Task objective: Scan the records for the word "elastic". Report each line where it occurs.

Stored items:

First-principles data

rev-vdW-DF2 run on ZnGeO2 (Cmc21), in the unit cell of SnGeO2 finished: average nearest-neighbour interatomic distance = 1.920 Å, average distance from the Zn site to its 4 nearest neighbors = 2.183 Å
GGA-PBEsol run on AuCdGa4 (Pmn21) (remark: doubtful: the average over energy may be far from the value at the Fermi level itself, and can even change the other way) finished: D(E) averaged from about 0.4 eV below to about 0.4 eV above E_F = 0.326 states/eV per atom
GGA-PBEsol run on AgLaNCl (R3m), biaxially strained by +3% in the (0001) plane finished: strain energy = 14.27 meV atom⁻¹, average in-plane normal stress (+ tensile, − compressive) = 3.880 GPa
vdW-DF-cx run on WMoO6 (P4/n), uniaxial [100] strain of -1.5% (remark: doubtful) finished: hole eff. mass (directional harmonic avg.) = 0.960 m₀
GGA-PBEsol run on SnCd4SeTe4 (R3m) finished: volume = 26.8 A^3/atom
GGA-PBEsol run on GeSi2O6 (C2), +1.2% uniaxial strain along [001] (remark: doubtful) finished: hole eff. mass (directional harmonic avg.) = 3.640 m₀
r²SCAN run on HfW2TiO8 (P2/m), biaxially strained by -2.4% in the (001) plane finished: longest W–X distance (X = first-shell neighbor) = 2.039 Å, (001) out-of-plane strain = 3.023 %
SevenNet-l3i5 (machine-learned potential) run on Au finished: longitudinal wave velocity of the polycrystalline aggregate = 2.904 km s⁻¹, v_t (polycrystal) = 0.739 km s⁻¹, elastic Debye temperature θ_D = 95.54 K [observed: longitudinal speed of sound = 3.24 km/s (approximate), transverse speed of sound = 1.2 km/s (293 K, hard-drawn), Debye temperature = 165 K (fcc, 0 K, calorimetric)]
GGA-PBE run on NiFe (C2/m) finished: D(E) averaged from about 0.2 eV below to about 0.2 eV above E_F = 0.869 states/eV per atom, mean Fermi velocity ⟨v_F⟩ = 3.031 10⁵ m/s, DOS spin polarization near E_F = -62.66 %, maximum local spin moment = 2.628 μ_B [observed: Fe0.5Ni0.5 (alloy, Fm-3m): ordered moment = 2.6 μB (for Fe, neutron diffraction and magnetometry)]
MACE-MPA-0 (machine-learned potential) run on CaCd2As2 (P-3m1), +1.5% biaxial strain in the (0001) plane finished: lowest optical phonon frequency at Γ (imaginary shown as negative) = 59.58 1/cm
GGA-PBEsol run on VZr (Pm-3m) (remark: not the ground state) finished: D(E) averaged from about 0.2 eV below to about 0.2 eV above E_F = 1.481 states/eV per atom, mean Fermi velocity ⟨v_F⟩ = 3.517 10⁵ m/s, DOS spin polarization near E_F = -13.50 %, G_VRH = 28.89 GPa, Young's modulus E in the Hill approximation = 79.33 GPa, elastic modulus C11 = 139.3 GPa
PET-OMat-S (machine-learned potential) run on Ge3As4 (P-43m) finished: longitudinal wave velocity of the polycrystalline aggregate = 3.946 km s⁻¹, v_t (polycrystal) = 2.354 km s⁻¹, elastic Debye temperature θ_D = 268.2 K
GGA-PBE run on BeO (P42/mnm) finished: computed E_gap = 7.08 eV [observed: BeO (wurtzite, P63mc): band gap = 10.6 eV]
PBE+U run on KMnMo2O8 (C2/m) finished: volume = 17.6 A^3/atom
PBE+U run on KAuFeF5 (Imma) finished: enthalpy of formation = -2.27 eV atom⁻¹
SCAN run on Bi2Te3 (Pnma) finished: conduction-band effective mass = 0.19 m₀ [observed: Bi2Te3 (tetradymite, R-3m): electron mass = 0.58 m_e (density-of-states)]
MACE-MPA-0 (machine-learned potential) run on Ti2PdPt (Pmm2) (remark: without LO-TO splitting) finished: ω_max(Γ) = 217 1/cm
MACE-MPA-0 (machine-learned potential) run on TaNiAl2 (I-4m2), uniaxial [001] strain of -4.5% finished: strain energy = 10.55 meV atom⁻¹, uniaxial normal stress (compression negative) = -4.765 GPa
r²SCAN run on ZrPtSi2 (Pmn21), biaxially strained by +2.4% in the (010) plane finished: D(E) averaged from about 0.2 eV below to about 0.2 eV above E_F = 0.309 states/eV per atom
GGA-PBEsol run on FeCoAgPb (F-43m) finished: mean Fermi velocity ⟨v_F⟩ = 2.945 10⁵ m/s, maximum local spin moment = 2.877 μ_B
GW (G0W0@PBE) run on MgZnO2 (P-4m2) finished: computed E_gap = 3.59 eV [observed: Mg0.5Zn0.5O (alloy): band gap = 4.5 eV (film)]
GGA-PBE run on Cu4ClI3 (Cm) finished: computed min. direct gap = 0.668 eV
PET-OMat-S (machine-learned potential) run on hexagonal NbB2, uniaxial [1-100] strain of +1.5% finished: volume = 9.4 A^3/atom
GGA-PBEsol run on Ta4AlTe4Se4 (F-43m) (remark: doubtful) finished: D(E) averaged from about 0.4 eV below to about 0.4 eV above E_F = 0.410 states/eV per atom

Exercise output:
SevenNet-l3i5 (machine-learned potential) run on Au finished: longitudinal wave velocity of the polycrystalline aggregate = 2.904 km s⁻¹, v_t (polycrystal) = 0.739 km s⁻¹, elastic Debye temperature θ_D = 95.54 K [observed: longitudinal speed of sound = 3.24 km/s (approximate), transverse speed of sound = 1.2 km/s (293 K, hard-drawn), Debye temperature = 165 K (fcc, 0 K, calorimetric)]
GGA-PBEsol run on VZr (Pm-3m) (remark: not the ground state) finished: D(E) averaged from about 0.2 eV below to about 0.2 eV above E_F = 1.481 states/eV per atom, mean Fermi velocity ⟨v_F⟩ = 3.517 10⁵ m/s, DOS spin polarization near E_F = -13.50 %, G_VRH = 28.89 GPa, Young's modulus E in the Hill approximation = 79.33 GPa, elastic modulus C11 = 139.3 GPa
PET-OMat-S (machine-learned potential) run on Ge3As4 (P-43m) finished: longitudinal wave velocity of the polycrystalline aggregate = 3.946 km s⁻¹, v_t (polycrystal) = 2.354 km s⁻¹, elastic Debye temperature θ_D = 268.2 K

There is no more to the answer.